As a matter of interest, Cunard’s other ships also have a lot of tomes: there are 10,000 volumes on Queen Mary 2 – 8,400 in English and 800 in German. The rest are in Japanese, Spanish, Italian and French.
‘Prinsendam’ is Holland America’s Elegant Explorer ship, which carries only 835 passengers at any one time. The library is part of the Explorations Café and is quite large for the number of passengers on the ship. You can grab a coffee and a book before snuggling down in a welcoming leather chair in front of the fireplace.
What do you like to read on your cruise?
Do you take the opportunity to read that old classic you have been promising yourself to read for ages (‘War & Peace’ here we come!). Or perhaps opt for the latest best seller from ‘Richard & Judy’s Book Club’? Maybe you have been lent a recommendation!
Some cruise lines, like Voyages to Antiquity and Crystal Cruises, will send a ‘suggested’ reading list of fact and fiction offerings, which are designed to enhance your cruise experience (but it is by no means compulsory). Other lines will offer pre-cruise links to check out destinations or host Book Club type sessions whilst on board.
Let’s say you are sailing in the Mediterranean this summer. Over the course of a 14-night cruise, you may be lucky enough to visit ten ports of call. Here is my personal list of ten books you could get through - mainly fictional reading matter - with each one based on a different port:
Marina – Carlos Ruiz Zafon (A gothic tale of Oscar and what happens when he witnesses a macabre ritual in a cemetery in 1980’s Barcelona).
The Corfu Trilogy – Gerald Durrell (Autobiographical account of Gerald Durrell’s childhood on Corfu, including ‘My Family and Other Animals’).

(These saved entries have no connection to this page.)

First-principles data

crystal & symmetry & system & theory & theoretical band gap [eV] & experiment \\
\hline
PtCu & C2/m & - & PBEsol & 0.00 & - \\
WZ aluminum arsenide & - & (10-10) surface plane, 3.5 Å film & HSE06@PBE & 3.27 & bulk AlAs (F-43m): band gap = 2.2 eV (298 K) \\
PbSb2O6-type strontium metaantimonate & - & - & HSE06@PBE & 4.66 & band gap = 5.0 eV (powder, optical) \\
NaO3Br & P213 & - & PBEsol & 4.44 & optical gap = 4.85 eV (single crystal, fundamental absorption, indirect transitions, optical absorption) \\
wurtzite InAs & P63mc & (10-10) surface, 3.8 Å film & RPBE & 1.39 & InAs (wurtzite, P63mc): band gap = 0.44 eV (nanostructure, 300 K, polarized photocurrent spectroscopy) \\
beta-silicon nitride & - & (0001) surface plane, 4.4 Å film & PBEsol & 1.28 & bulk Si3N4 (amorphous): band gap = 5.0 eV (stoichiometric) \\
Ga2AlAs3 & P3m1 & (11-20) surface plane, 4.1 Å film & HSE06@PBE & 2.40 & - \\
In6As5Sb & Cm & (010) surface plane, 13.1 Å film & RPBE+D3 & 0.59 & - \\
AgCuI2 & P3m1 & (11-20) surface plane, 4.3 Å film & PBE & 2.69 & - \\
HZO (HfZrO4) & I-4m2 & - & vdW-DF-cx & 3.95 & - \\
InGaAlP3 & Imm2 & (010) surface, 5.9 Å film & HSE06@PBE & 1.03 & - \\
InGaS3 & Cm & - & PBE & 0.93 & InGaS3 (P61): band gap = 2.73 eV (imaging spectroscopic ellipsometry) \\
Al3GaAs4 & P3m1 & - & HSE06 & 1.98 & Ga0.25Al0.75As (alloy, F-43m): band gap = 2.0 eV (300 K, indirect, Schottky barrier photoresponse) \\
Sc5MnAl2C2 & I4/mmm & - & r2SCAN & 0.00 & - \\
Bi5SbSe9 & - & freestanding sheet & PBEsol & 0.65 & - \\
CoCuGaAs & Pmn21 & (010) surface plane, 5.8 Å film & PBEsol & 0.00 & - \\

Murder in Mykonos – Jeffrey Siger (The first in a series of books featuring an ex Athens detective, Andreas Kaldis, with each book set in a different Greek city).
The Vesuvius Isotope – Kristen Elise (Naples’ answer to Dan Brown’s ‘The Da Vinci Code’, is a treasure hunt through Italy and Egypt, from the ruins of Pompeii and Herculaneum).
The Riviera Set: From Queen Victoria to Princess Grace – Lita-Rose Betcherman (A social history of the French Riviera featuring stories of the rich, famous, and infamous).
Secrets of the Tower – Debbie Rix (Historical fiction versus the present day).
The Feast of Fools – Bryn Kanar (A mystery novel set during the time of the late Roman Empire).
City of Sorrows – Susan Nadathur (Gypsy life in Seville and how the lives of 3 male protagonists interact).
The Kapillan of Malta – Nicholas Montserrat (A classic novel set during the siege of Malta 1940-1942).
The Venice Project – Philip Gwynne Jones (Autobiographical chronicle of a year in the life of two Brits who up-sticks and move to Venice).